The FAIR Plan had challenged this aspect of the Commissioner’s order because, if allowed to stand, it would have led to unnecessarily increased rates and disruption in the voluntary insurance market. Additional coverages typically found in a homeowners policy are readily available to FAIR Plan customers in the form of a Difference in Conditions (DIC) policy. Consumers can access these policies by working with an insurance broker and via the California Department of Insurance website. The FAIR Plan also hosts a clearinghouse program that allows insurance companies in the voluntary market to offer comprehensive homeowners’ policies to current FAIR Plan policyholders.
The Los Angeles Superior Court’s decision also made clear that the California Department of Insurance cannot require the FAIR Plan to offer new payment options without permitting the FAIR Plan to pass along the cost to those who use these payment options.
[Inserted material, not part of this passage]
ordered SnI₁.₅Cl₀.₅ (C2/m), 119Sn nuclear gamma resonance (NGR) spectrum by r²SCAN+rVV10 => average isomer shift relative to CaSnO₃ or SnO₂ 4.06 mm/s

The ruling stated, “The court will issue a writ directing [the Commissioner] to set aside that part of the Orders requiring [the FAIR Plan] to offer applicants or policyholders the option to pay their insurance premiums in monthly installments, with credit card or with electronic funds transfer with no additional fees.”
The FAIR Plan had challenged this portion of the Commissioner’s Order because it would have been required to increase rates for all FAIR Plan policyholders to cover the increased costs of these expanded payment options. Furthermore, passing along the cost of expanded payment options to those who use those options is a standard business practice commonly used in the private sector and by most public agencies.
“The Los Angeles Superior Court made clear that Commissioner Lara does not have the authority to require the FAIR Plan to offer a comprehensive HO-3 policy,” said Spencer Kook of Hinshaw & Culbertson, LLP, lead attorney representing the California FAIR Plan in the litigation. “Instead, the court clearly determined that Commissioner Lara must set aside those aspects of his 2019 orders requiring the FAIR Plan to offer an HO-3 policy as well as his attempt to prohibit the FAIR Plan from charging fees to cover the cost of payment options. This decision reaffirms the FAIR Plan’s critical role as a reliable safety net for Californians to protect against loss from fire, especially for those who live in the areas of the state at greatest risk of wildfire.”
The FAIR Plan is committed to strengthening consumer choices in the voluntary insurance market, while ensuring that all homeowners, including those who live in areas threatened by worsening wildfires, have access to basic property coverage and the peace of mind they deserve. The FAIR Plan shares the Insurance Commissioner’s commitment to consumers and his goal of addressing the insurance crisis as climate change increases wildfire risk for homeowners across our state. We look forward to collaborating with the policymakers, including the Commissioner, to identify ways to increase options for consumers within the voluntary insurance market.